When you write a parenthetical, you’re telling the actor how to act. You’re giving a line reading. Only the worst directors give line readings. But more to the point: It’s not your job!

Do you really believe an actor is going to remember that at the bottom of page 66 you wanted them to smile when delivering the line “Please, pass the poi”? They won’t remember because it doesn’t matter how the writer wants them to say the line. It might matter if the director asked them to say it a certain way, but do you think Scorsese spends much time giving line readings? This isn’t High School drama class, it’s the pros, and you need to be ready.
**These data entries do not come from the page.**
Approximate values from a learned model.

| Compound | Space group | Functional | Mean electron effective mass [m_e] |
|---|---|---|---|
| Si$_{20}$H$_{18}$Cl$_{4}$N$_{8}$Pd$_{2}$ | P-1 | ML-r2SCAN+rVV10 | 2.51 |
Learned estimates of DFT results for real and hypothetical materials (not calculations).

Hg2V2O7 [Fd-3m, no. 227] was studied in ML-r2SCAN, where its optical dielectric constant calculated with r2SCAN equals 9.3. TlPbOF [Pbcm] was studied in ML-HSE06, where its optical dielectric constant equals 4.99. CsScAg3B5O11 [P-1] was studied in ML-r2SCAN, where its optical dielectric constant equals 3.25. Within ML-HSE06, BaSr3O4 [Cmmm, no. 65] is found to have an optical dielectric constant of 3.44. Lu2MoO6 [C2/c, no. 15] was studied in ML-r2SCAN+U, where its optical dielectric constant equals 4.57. Within ML-HSE06, Mg2BiVO6 [Cmc21, no. 36] is found to have an optical dielectric constant of 3.76. Eu2ZnSi2O7 [P-421m] was studied in ML-HSE06, where its optical dielectric constant equals 3.03. Within ML-r2SCAN, BiAs3O9 [C2221, no. 20] is found to have an optical dielectric constant of 3.55. Within ML-r2SCAN, Li2GaAlO4 [Pmn21, no. 31] is found to have an optical dielectric constant calculated with r2SCAN of 2.90. NaCuTe [I41md, no. 109] was studied in ML-r2SCAN, where its optical dielectric constant equals 8.0. Within ML-HSE06, C4H6S6Zn [P21/c, no. 14] is found to have an optical dielectric constant of 3.49. Rb2SeF6 [Cc, no. 9] was studied in ML-HSE06, where its optical dielectric constant equals 2.17.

| Crystal | Space group | Functional | WF [eV] |
|---|---|---|---|
| AgPdP(101) surface | P4/nmm | ML-r²SCAN | 4.80 |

Compound	Symmetry	System	Functional	Remark	Result
Y2AuAl8 (10-1)	P2/m	-	ML-r²SCAN	-	work function 4.0 eV
ML PbI2/Os(0001)	-	-	ML-r²SCAN+rVV10 with HSE06 band edges	this method failed a lab check	electron barrier 0.2 eV
BaCu2GeS4	P3_121	temperature: 300 K	ML-r²SCAN	-	isotopically pure lattice thermal conductivity 1.9 W/(m K)
ThMoB4	Cmmm	(010) surface	ML-r²SCAN	-	surface energy 2.3 J/m²
LaGe on AlGaSb2(001)	-	-	ML-r²SCAN with HSE06 band edges	this method failed a lab check	electron barrier 0.2 eV
Fe4Co	I4/m	(210) surface	ML-r²SCAN+rVV10	-	surface energy 3.0 J/m²
ZrTi2Se6 (001)	C2/m	-	ML-optB88-vdW	-	surface energy 0.1 J/m²
Ca2LaIr8Pd2Pt4Au4	I4/mmm	-	ML-r²SCAN	-	shear modulus 67 GPa
SiTa2S4	Immm	-	ML-optB86b-vdW	-	predicted band gap 0.0 eV
Cs4RbSnP3 (11-3)	P2_1/c	from the bulk band edges	ML-HSE	-	ionization energy 2.2 eV
La6SbS5 (111)	C2/m	-	ML-RPBE	-	adsorption energy of H by RPBE -0.2 eV
PbV4Te8	R3m	-	ML-r²SCAN	-	plasma frequency 1.2 eV
GdB2/AlGaN2(0001) Schottky contact	-	-	ML-r²SCAN	-	interface energy 0.0 J/m²
a-La0.5Si0.5O1.27N0.32/Ge gate stack	-	-	ML-r²SCAN with hybrid band edges	a learned potential made the glass; this method failed a lab check	electron barrier 2.9 eV
a-Si0.164B0.233N0.603:H (27 at.% H, mass density 1.727 g cm⁻³)	-	-	ML-r²SCAN+rVV10	a learned potential made the glass	Young's modulus 69 GPa
BaIr2P4	I4/mmm	(110) surface	ML-GGA-PBEsol	-	work function 2.8 eV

Within ML-HSE06, arsenic replacing sulfur in S2Th in #62 (remark: further charges may be stable) is found to have a (+/0) donor level above the valence band of 0.69 eV.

You don’t write in parentheticals for another good reason. You’re taxing the reader’s eye for no reason. You want the script to be a clean read. That means including only what’s necessary to make the reader see the movie. 9 times out of 10 you could probably get away with not using one.
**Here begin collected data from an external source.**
Neural-network predictions (not first-principles results):

We ran ML-PBE0 on a substitutional Sm impurity at the K site (Sm_K) in K2Ge2O3 (space group I213, No. 199) (remark: further charges may be stable; 4f levels left out) and found that its (0/-) CTL above the VBM is 2.35 eV.

We ran ML-DFT-r2SCAN on LaCo4AuGa2 (space group R-3m) and found that its modulus of rigidity (G) is 42.2 GPa.

When a substitutional As impurity at the O site (As_O) in Ag3NSeO3 (space group R3c, No. 161) is calculated with ML-r2SCAN with HSE06 band edges (remark: further charges may be stable), the (+/0) CTL above the VBM is 0.80 eV.

We ran ML-DFT-PBEsol on TaVP (space group Pnma, No. 62) and found that its modulus of rigidity (G) is 121 GPa.

We ran an ML model of a learned potential on melt-quenched amorphous aluminum scandium lanthanum oxide (Sc/(Al+Sc+La) = 0.26, La/(Al+Sc+La) = 0.24) and found that its ρ_mass is 4.19 g/cm3.

When Ca3YScO6 (space group R-3c, No. 167) is calculated with ML-DFT-HSE06, the optical permittivity ε_opt is 3.63.

When CuSi64 (space group R-3m, No. 166) is calculated with ML-DFT-r2SCAN, the room-temperature resistivity is 48 μΩ cm.

When TeAgAl (space group P4/nmm, No. 129) is calculated with ML-DFT-r2SCAN, the predicted band gap Eg is 0.00 eV.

How can you tell? When in doubt, take it out.  Does the scene fall apart? No? Then it stays out. Just that simple.

When do you need a parenthetical? As above, when it impacts story. If someone (pulls out a gun) it’s likely that will impact the scene. So it stays.
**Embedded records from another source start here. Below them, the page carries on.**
ZrTa5 (No. 12), (010) slab by ML-r2SCAN -> surface energy 2.34 J/m²
KGeNbO5 (No. 2) by ML-r2SCAN+rVV10 -> mean electron mass 1.34 electron masses
La2InAlO6 (No. 14), O vacancy by ML-HSE06 (remark: further charges may be stable) -> transition level above valence band (+1/0) 3.06 eV
RuMo7Se16 (No. 1) by ML-r2SCAN+rVV10 -> hole mass 1.68 m_e
Mg3CrFe16 (No. 161), (Fe_Mg + Mg_Fe) defect complex, charge: 0 by ML-r2SCAN -> energy to exchange two nearby atoms 0.35 eV
Al0.0625Ga0.9375As0.5625Sb0.4375/Zn0.5625Cd0.3125Mg0.125S0.3125Se0.4375Te0.25 heterostructure, coherently strained to (001)-oriented In0.5Ga0.5P by ML-HSE06 + SOC (remark: this method failed a lab check) -> hole barrier from the first layer into the second 1.11 eV
NbRhGa (No. 194) by ML-r2SCAN -> energy of formation -0.58 eV per atom
Ti11FeSi3C2 (No. 166), migration of the Ti vacancy, path: the easiest by ML-r2SCAN on a learned potential's paths -> migration barrier 1.22 eV
crystalline VAlC2 deposited on ZrO2 by ML-r2SCAN (remark: a learned potential made the glass; this method failed a lab check) -> effective work function 3.72 eV
InAs0.5P0.5/In0.3125Al0.6875P on AlAs0.25Sb0.75(001) by ML-HSE06 + SOC (remark: this method failed a lab check) -> electron barrier from the first layer into the second 0.47 eV
Cd2Zr3O8 (No. 12) by ML-r2SCAN -> mean lattice thermal conductivity with one isotope of each element at 300 K by the Boltzmann equation in r2SCAN 5.0 W/(m K)
ML Bi2Se3 in contact with Pd (111) by ML-r2SCAN+rVV10 with HSE06 band edges (remark: this method failed a lab check) -> electron barrier -0.49 eV
PbScAlO4 (No. 160) by ML-r2SCAN -> shear modulus 59 GPa
non-crystalline As42Se38Ga10Si10 by an ML model of a learned potential -> density 4.19 g/cm³
Li8Ca7LaSb9 (No. 71) by ML-r2SCAN+rVV10 -> predicted band gap 0.13 eV
TiTa2 (No. 139), (Ta_Ti + Ti_Ta) defect complex, charge: 0 by ML-r2SCAN -> energy to exchange two nearby atoms 0.04 eV
CoCO3F (No. 10) by ML-r2SCAN+U -> hole mass 5.7 m_e
Mg5CdS6 (No. 12), Tb atom occupying a Cd lattice site by ML-r2SCAN with HSE06 band edges (remark: further charges may be stable; 4f levels left out) -> transition level above valence band (+1/0) 3.05 eV
BeAl2Si2O8 (No. 142) by ML-r2SCAN -> electronic permittivity 2.95
Cs3Li3Sc2Br6Cl6 (No. 5) by ML-r2SCAN -> energy of formation -2.15 eV per atom
YScPtAg (No. 99), (001) slab by ML-r2SCAN -> work function 3.83 eV
RaMoO4 (No. 2) by ML-r2SCAN -> static permittivity 9.7
Pnma PrScO3(100) on R-3m RbErS2(10-14) by ML-r2SCAN+rVV10 with HSE06 band edges (remark: 4f levels left out) -> valence offset (film less substrate) -1.61 eV
SrPt3Cr4O12 (No. 204) by ML-r2SCAN -> plasma frequency 1.49 eV
sodium chromium pyrophosphate (NaCrP2O7) (No. 5) by ML-r2SCAN+U -> bulk modulus 117 GPa
Sc3MnC4 (No. 71), (010) slab by ML-PBEsol -> work function 3.46 eV
non-crystalline Al2O3/B2O3-doped Nb2O5 (7 mol% Al2O3 and 4 mol% B2O3) by ML-r2SCAN (remark: a learned potential made the glass) -> static dielectric constant 21.1
P42/mnm MgF2(100) on F-43m ScNiBi(110) by ML-r2SCAN+rVV10 (remark: this method failed a lab check) -> work of separation 0.76 J/m²
HfNiIr2 (P4/mmm) by ML-r2SCAN -> shear modulus 137 GPa
CaTi2O4 (001) (Cmcm) on top of BaF2 (111) (Fm-3m) by ML-r2SCAN+rVV10 (remark: this method failed a lab check) -> work of separation 0.97 J/m²
MgO (100) (Fm-3m) on top of Mg3P2O8 (011) (P21/c) by ML-r2SCAN+rVV10 (remark: this method failed a lab check) -> work of separation 0.52 J/m²
amorphous Ag3Sb3Te94 by ML-r2SCAN+rVV10 (remark: a learned potential made the glass) -> formation energy 0.12 eV/atom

Could I be a little more specific about what could go? Oh yes…

(wryly, smiling, laughing, sarcastically, waving with his right hand, waving with his left hand, lifting his beer, emotional, cautiously, mumbles, whispers, loudly, surprised, loudly and surprised, standing up wearing her white patterned shirt, going inside with a dish of food, picking up a pear and chewing, kidding, joking, amused, indifferent, nervous, excited, pertinacious, pointing to the taxi, pointing to the mini-van, pointing to the can of peas….)

I could go on, but why ruin a perfectly good Sunday?

When you find yourself about hit the Final Draft parenthetical tab, take it from the Parenthetical Hater…

Don’t.

3 Responses to The Parenthetical Hater
  1. “standing up wearing her white patterned shirt” and other such actions go in action. As of course you know.

  2. When I hear someone saying “DON’T… PERIOD”, alarm bells go off. A reasonable counter is that it’s only a hint from the writer, not some ultimatum. It’s not as if everything else that’s written won’t be folded, spindled,and mutilated in the end too…

    No, you’re not telling the actor how to act, or the director how to direct. You’re filling in the blanks. Sometimes the quickest springboard to creativity is to see something on the canvas… even if it ain’t a Picasso… If it could be read forty different ways, mostly wrong, it could help to dispose of one of them quickly.

    • You are so right. There are no absolutes in screenwriting. So when I tell you you SHOULDN’T write (wryly) or (smiling) it’s a suggestion not an absolute. If you write THE SOCIAL NETWORK do you really think producers are going to give a damn about your using parentheticals. ‘Course not. So thanks for that correction. Where you see me say DON’T…it really means I WOULDN’T but if you want to FEEL FREE. In the end we’re debating style here when all that matters is story.